_The problem_: The answer must be every line of the records below that contains the word "amorphous".

[Saved data entries]
Calculated properties

Calculations on the band of the symmetric C-H stretch of CH3 bonded to N (4 modes per cell) at the reacting site after the step Si-H* + HfCp(NMe2)3 → Si-Hf(C5H5)(NMe2)2* + HNMe2 on Si(100)-(2×1), with one H on each dimer atom (1.2 nm² cell) with r2SCAN+rVV10 (remark: the product may have lower forms) yield a harmonic wavenumber (intensity-weighted mean) of 2936 cm-1, an anharmonic wavenumber (Morse estimate) of 2801 cm-1 and a harmonic wavenumber with D in place of H of 2109 cm-1.
With r2SCAN+rVV10//rev-vdW-DF2, we obtain for the surface reaction C2(ad) → 2 C(ad) on the (Ni,Si)-terminated NiSi(111) slab (remark: not checked against measurements; the surface itself rearranges) a reaction energy (each species adsorbed separately) of 0.06 eV.
With scalar-relativistic r2SCAN, we obtain for an isolated system of one neutral helium atom and one neutral magnesium atom (positive sign corresponds to δ+ on Mg, lowest electronic state obtained) a dipole moment (0.05 Å apart) of 0.00 D, a dipole moment (0.07 Å apart) of 0.07 D, a dipole moment (0.1 Å apart) of 0.15 D, a dipole moment (0.125 Å apart) of 0.10 D, a dipole moment (0.15 Å apart) of -0.01 D and a dipole moment (0.2 Å apart) of -0.21 D.
Calculations on a Zn atom (bonded to 4 O at 1.95 to 2.10 Å) in InGaZnO₄ (amorphous) (quenched structure 2, no defects) with r2SCAN (remark: such values missed their lab check; a learned potential made the glass) yield a quadrupole coupling C_Q of ⁶⁷Zn of 20.0 MHz and a field-gradient asymmetry η of 0.48.
With PBEsol on r2SCAN geometries, we obtain for Si_C at the (110) APB in carborundum (No. 216) (laterally displaced from the ideal structure, net charge 0 e (e > 0)) (remark: not checked against measurements; the reference site may not be converged) a segregation energy (on the site nearest the fault plane, negative if bound) of -2.387 eV.
With r2SCAN, we obtain for orthorhombic ScRuSi (r²SCAN meta-GGA geometry, axes labelled c, a, b from longest to shortest) a ballistic conductance per area (across the (111) plane) of 0.607 ×10¹⁵ S/m².
Calculations on the conversion of adsorbed CH₃CC and adsorbed oxygen into adsorbed CH₂CC and adsorbed OH on W(110) with r2SCAN+rVV10//rev-vdW-DF2 (remark: not checked against measurements) yield a reaction energy (each species adsorbed separately) of 1.46 eV.
With rev-vdW-DF2, we obtain for Ir(111) with adsorbed CH₃CH₂CHC a shortest bond from adsorbate C to surface Ir of 2.00 Å and a longest C-C bond length within the adsorbate of 1.52 Å.
Calculations on SiH₄ on clean monoclinic ZrO₂(1̄11) (adsorbed without dissociation, 0.75/nm²) with r2SCAN+rVV10 (remark: at best metastable, as a reacted form is lower in r2SCAN+rVV10) yield a shortest bond from adsorbate H to surface Zr of 2.06 Å, a shortest bond from adsorbate Si to surface O of 1.73 Å and a largest change in Si-H bond length on adsorption of 0.163 Å.
Calculations on the breakup of the free negative ion VOCl₃⁻ into VOCl₂ and Cl⁻ fragments with ωB97M-V//ωB97X-D3(BJ) (remark: not checked against measurements; unsure, as CCSD(T) disagrees) yield a dissociation energy at 0 K of 3.24 eV.
Calculations on the mean line of the regular Ti atoms inside the electrode in a stack of TiN(001)/a-Al₂O₃/TiN(001) (+5.2 O/nm²) with r2SCAN ΔSCF (remark: one small model of the interface; the stack has a lower, rebuilt form) yield a core-level Ti 2p3/2 binding energy (from the Fermi level, calibrated to one measured line) of 455.04 eV.
With DD-RSH-CAM, we obtain for Zr substituting for Ga in CuAu-ordered GaAlAs₂ (ordered phase of the alloy) (remark: less sure for a partly filled d or f shell; a charge may not be stable; this method missed its lab check) a transition level above valence band (0/-1) of 2.00 eV and a transition level below conduction band (0/-1) of 0.03 eV.
Calculations on the gas-phase dissociative electron attachment e⁻ + WFCl4 → WCl4⁻ + F with ωB97M-V//ωB97X-D3(BJ) (remark: not checked against measurements) yield a thermochemical threshold energy at 0 K of 1.94 eV.
With r2SCAN+rVV10, we obtain for the reaction B-O + H2 → B-H + H-O of one molecule with one B-O bond in borophosphosilicate glass with three B and two P to 14 Si (modelled as Si28B6P4O75) (at the bond with the lowest transition state found) (remark: barely checked against measurements; the glass is a bond-switching model; probably about 0.2 eV too low, to judge by coupled cluster on molecules; the attacked bond doesn't fully break) an activation barrier (from the molecule's lowest state beside the bond) of 0.72 eV.
With rev-vdW-DF2, we obtain for the reaction Ru(dmbd)* + O* → Ru(CH3C(CH)C(CH2)CH3)* + OH* on Ru(0001) (dmbd: 2,3-dimethylbutadiene) (remark: this method puts whole depositions too far uphill) a reaction energy (each species adsorbed separately) of 0.51 eV.
With PBEsol, we obtain for Hf₀.₅Zr₀.₅O₂ in the polar orthorhombic Pca2_1 structure with La replacing 6.25% and Ge replacing 3.12% of the cations, charge-balanced by vacancies on 1.56% of the O sites (zero stress, one Zr₁₅Hf₁₄La₂GeO₆₃ special quasirandom structure (SQS)) a mean static permittivity (at fixed strain) of 25.5, a static permittivity along the long axis a (at fixed strain) of 21.5, a static permittivity along b (at fixed strain) of 27.8 and a static permittivity along the polar axis c (at fixed strain) of 27.1.
Calculations on one Ti atom on free-standing monolayer 1H-MoS2 with Nb in place of one Mo with HSE06+rVV10 on r2SCAN+rVV10 geometries (remark: the same calculation in r2SCAN+rVV10 missed its lab check) yield a binding energy (at its deepest site, against the free atom, positive if bound) of 4.08 eV, an energy relative to the free atom (at the transition state for passing through) of -0.89 eV, an energy relative to an adatom on the pristine sheet (at its deepest site) of -1.86 eV and an energy relative to an adatom on the pristine sheet (at the transition state for passing through) of 1.33 eV.
With harmonic transition-state theory on RPBE//rev-vdW-DF2, we obtain for the reaction Al(Me-amd)* → Al* + Me-amd* on Al-terminated θ-CuAl2(001) precovered with 8.2 N per nm² (1.46 nm² cell, Me-amd: N,N'-dimethylacetamidinate) (remark: the surface itself rearranges; the saddle has no imaginary mode on a rigid slab; the search may have missed a lower arrangement of the layer; may include a further rebuilding of the surface; the barrier may be too low, as DFT didn't follow the whole path; DFT didn't follow the whole path) a log10 of the forward rate constant in s⁻¹ (200 °C) of -9.2, a log10 of the forward rate constant in s⁻¹ (300 °C) of -5.8 and a log10 of the forward rate constant in s⁻¹ (400 °C) of -3.4.
Calculations on single Ga atom on freestanding pristine graphene (at its final position after adsorption) with r2SCAN+rVV10 (remark: the spin state depends on the k-mesh) yield a Hirshfeld moment of Ga of 0.00 μB and a net spin moment of 0 μB.
Calculations on C2/m β-Ga₂O₃ with 8.33% B-for-Ga substitution (3.2×10²¹ dopants per cm³) (neutral dopants periodically arranged on sites with 4-fold oxygen coordination, undoped lattice constants from r2SCAN, SOC omitted) with r2SCAN (remark: not checked against measurements) yield a dopant scattering potential for electrons (rms matrix element times cell volume, between states 0.87 Å⁻¹ apart and 1.74 eV from the band edge) of 57 eV Å³.
With HSE06 on r2SCAN+rVV10 geometries, we obtain for wurtzite AlN with Lu on 41.7% of the cation sites (stress-free, one quasi-random Al28Lu20N48 cell, uniform polarization reversal through the layered hexagonal structure) (remark: not checked against measurements) a switching barrier of 130.2 meV per formula unit.
Calculations on ZrO₂:Ge (12.5 cat%) in the monoclinic P21/c phase (zero stress, one Zr₂₈Ge₄O₆₄ special quasirandom structure (SQS)) with PBEsol (remark: not checked against measurements) yield a mean optical permittivity of 5.21.
With transition-state theory on r2SCAN+rVV10, we obtain for the reaction Si-O + NH3 → Si-NH2 + H-O of one molecule with one Si-O bond in amorphous phase of SiO₂ (single site chosen for a low-energy TS and product: bond length 1.65 Å, Si under attack bound to 4 O, departing O bound to 2 Si with a bond angle of 157°) (remark: not checked against measurements; a learned potential made the glass; no tunnelling or back reaction) a log10 of the prefactor in s⁻¹ (including the zero-point term, 25 °C) of 13.9, a log10 of the rate constant in s⁻¹ (once the molecule is beside the bond, 400 °C) of 9.4, a log10 of the rate per bond in s⁻¹ (in equilibrium with the gas at 1 bar, 400 °C) of 2.4, a log10 of the prefactor in s⁻¹ (including the zero-point term, 400 °C) of 13.4, a log10 of the rate constant in s⁻¹ (once the molecule is beside the bond, 900 °C) of 11.0 and a log10 of the rate per bond in s⁻¹ (in equilibrium with the gas at 1 bar, 900 °C) of 3.5.
Calculations on the gas-phase dissociative electron attachment e⁻ + HfF4(NHMe2) → HfF3(NHMe2)⁻ + F with PBE0-D3(BJ)//ωB97X-D3(BJ) (remark: not checked against measurements) yield a thermochemical threshold energy at 0 K of 6.42 eV.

Calculated properties

Crystal & Space group & System & experiment & Method & Remark & Result \\
\hline
Na3Sb & Pmm2 & - & - & DFT (PBE) & doubtful & density of states within about 0.2 eV of the Fermi level 0.228 states/eV per atom; mean Fermi velocity 6.581 10⁵ m/s \\
intermetallic TiWNb₂Co₈ & P3m1, No. 156 & - & - & SevenNet-0 (machine-learned potential) & - & lowest optical phonon at the zone centre (negative if imaginary) 58.87 cm⁻¹ \\
ordered PdNiGe₀.₅Si₀.₅ & P-6m2, No. 187 & - & - & PET-OMat-S (machine-learned potential) & - & formation energy -0.30 eV/atom \\
BiSbTe₃ & - & sheet & - & RPBE+D3 & - & ionization potential 5.09 eV \\
intermetallic Pd₃Ni & C2/c, No. 15 & - & - & LAK & - & magnetic moment 0.50 μB/atom \\
indium aluminum antimonide (In₂AlSb₃) & I-4m2, No. 119 & - & - & PET-OMat-S (machine-learned potential) & - & formation energy -0.11 eV/atom \\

_Result of this task_:
Calculations on a Zn atom (bonded to 4 O at 1.95 to 2.10 Å) in InGaZnO₄ (amorphous) (quenched structure 2, no defects) with r2SCAN (remark: such values missed their lab check; a learned potential made the glass) yield a quadrupole coupling C_Q of ⁶⁷Zn of 20.0 MHz and a field-gradient asymmetry η of 0.48.
With transition-state theory on r2SCAN+rVV10, we obtain for the reaction Si-O + NH3 → Si-NH2 + H-O of one molecule with one Si-O bond in amorphous phase of SiO₂ (single site chosen for a low-energy TS and product: bond length 1.65 Å, Si under attack bound to 4 O, departing O bound to 2 Si with a bond angle of 157°) (remark: not checked against measurements; a learned potential made the glass; no tunnelling or back reaction) a log10 of the prefactor in s⁻¹ (including the zero-point term, 25 °C) of 13.9, a log10 of the rate constant in s⁻¹ (once the molecule is beside the bond, 400 °C) of 9.4, a log10 of the rate per bond in s⁻¹ (in equilibrium with the gas at 1 bar, 400 °C) of 2.4, a log10 of the prefactor in s⁻¹ (including the zero-point term, 400 °C) of 13.4, a log10 of the rate constant in s⁻¹ (once the molecule is beside the bond, 900 °C) of 11.0 and a log10 of the rate per bond in s⁻¹ (in equilibrium with the gas at 1 bar, 900 °C) of 3.5.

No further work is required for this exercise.